### Required work
According to the email thread about the Linux kernel below, in which version did Andrea Arcangeli read the process selection of the oom code?

### Reading text
Re: Some questions about linux kernel.

From: James Sutherland (jas88@cam.ac.uk)
Date: Mon Mar 13 2000 - 06:42:58 EST


On Mon, 13 Mar 2000, Andrea Arcangeli wrote:

> On Sun, 12 Mar 2000, Rik van Riel wrote:
>
> >You might want to take a look at the process selection
> >mechanism in my OOM killer patch (http://www.surriel.com/patches/).
>
> I read the process selection of the oom code in 2.2.15pre12 and it can be
> described this way:
>
> "try _not_ to kill tasks that are been started lots of time ago,
> that used lots of CPU resources, that are running
> non reniced and that are running as roo or with privilegies"
>
> The heuristic has _no-way_ to find out which is the hog. This in turn mean
> that you can kill several wrong tasks before you finally kill the right
> one and so it's useless and worse than what we have now as far I can tell.

Hardly. The current situation amounts to "Kill processes completely
randomly until we hit the right one."

> If you hit a feature in a daemon that incidentally causes it to grow at
> maximal rate you'll end killing lots of innocents for no good reason.

At present, yes. WITH the patch in, it is likely to be killed very soon.

> Your object is defensive "you try not to kill" something that looks more
> important.

### Raw data
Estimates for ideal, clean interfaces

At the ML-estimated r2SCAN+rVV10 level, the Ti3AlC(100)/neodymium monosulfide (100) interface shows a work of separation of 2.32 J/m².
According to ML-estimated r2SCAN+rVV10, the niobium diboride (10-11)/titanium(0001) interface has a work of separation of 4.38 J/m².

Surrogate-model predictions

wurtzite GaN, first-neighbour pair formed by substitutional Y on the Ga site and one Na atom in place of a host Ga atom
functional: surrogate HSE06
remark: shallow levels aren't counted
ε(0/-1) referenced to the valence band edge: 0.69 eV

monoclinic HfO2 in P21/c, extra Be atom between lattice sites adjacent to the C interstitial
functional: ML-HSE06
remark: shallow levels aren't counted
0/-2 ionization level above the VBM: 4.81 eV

...

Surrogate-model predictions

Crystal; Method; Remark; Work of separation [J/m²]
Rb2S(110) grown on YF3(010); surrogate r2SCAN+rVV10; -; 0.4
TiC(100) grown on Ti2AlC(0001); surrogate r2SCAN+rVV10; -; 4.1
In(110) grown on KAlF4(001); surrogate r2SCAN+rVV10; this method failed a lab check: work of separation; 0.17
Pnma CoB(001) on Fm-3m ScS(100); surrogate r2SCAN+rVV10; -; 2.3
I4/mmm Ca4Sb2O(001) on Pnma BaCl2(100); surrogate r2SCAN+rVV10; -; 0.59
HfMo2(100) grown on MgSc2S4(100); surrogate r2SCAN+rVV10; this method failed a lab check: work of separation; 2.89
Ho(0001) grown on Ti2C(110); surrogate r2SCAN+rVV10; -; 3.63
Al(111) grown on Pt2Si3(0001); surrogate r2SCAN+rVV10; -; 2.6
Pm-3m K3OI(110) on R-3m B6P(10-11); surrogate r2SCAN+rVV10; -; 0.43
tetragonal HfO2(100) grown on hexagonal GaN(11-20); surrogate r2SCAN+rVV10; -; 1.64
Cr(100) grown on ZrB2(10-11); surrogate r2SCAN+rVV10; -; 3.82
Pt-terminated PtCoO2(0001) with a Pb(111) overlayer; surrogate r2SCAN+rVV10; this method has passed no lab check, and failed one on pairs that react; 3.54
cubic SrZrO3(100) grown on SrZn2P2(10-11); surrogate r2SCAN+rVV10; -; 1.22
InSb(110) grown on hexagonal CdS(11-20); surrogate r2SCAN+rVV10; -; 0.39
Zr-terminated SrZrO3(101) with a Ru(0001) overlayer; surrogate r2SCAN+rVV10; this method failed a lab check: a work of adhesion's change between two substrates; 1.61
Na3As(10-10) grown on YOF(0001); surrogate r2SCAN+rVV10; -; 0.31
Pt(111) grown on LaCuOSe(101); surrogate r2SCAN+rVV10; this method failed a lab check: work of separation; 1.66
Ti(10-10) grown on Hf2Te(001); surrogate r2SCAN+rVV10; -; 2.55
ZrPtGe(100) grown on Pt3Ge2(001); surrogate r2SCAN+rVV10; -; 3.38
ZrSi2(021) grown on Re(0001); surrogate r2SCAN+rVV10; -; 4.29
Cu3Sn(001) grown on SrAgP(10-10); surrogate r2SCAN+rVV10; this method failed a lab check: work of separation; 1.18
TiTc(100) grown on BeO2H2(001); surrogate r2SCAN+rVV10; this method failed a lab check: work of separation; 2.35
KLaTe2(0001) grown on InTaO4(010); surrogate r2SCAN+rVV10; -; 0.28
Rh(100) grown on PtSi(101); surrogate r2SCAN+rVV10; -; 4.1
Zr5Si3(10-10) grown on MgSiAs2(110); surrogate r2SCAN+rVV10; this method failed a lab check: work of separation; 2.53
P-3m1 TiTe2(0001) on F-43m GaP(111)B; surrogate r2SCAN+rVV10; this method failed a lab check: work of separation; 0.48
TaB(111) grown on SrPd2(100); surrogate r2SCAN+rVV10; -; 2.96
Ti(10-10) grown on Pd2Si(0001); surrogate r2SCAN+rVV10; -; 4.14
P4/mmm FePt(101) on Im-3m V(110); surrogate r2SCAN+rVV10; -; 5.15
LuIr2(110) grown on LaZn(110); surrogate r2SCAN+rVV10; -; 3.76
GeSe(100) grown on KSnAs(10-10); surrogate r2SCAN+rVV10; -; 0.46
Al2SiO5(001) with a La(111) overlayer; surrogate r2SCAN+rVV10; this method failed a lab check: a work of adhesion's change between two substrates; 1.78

### Result of the task
2.2.15pre12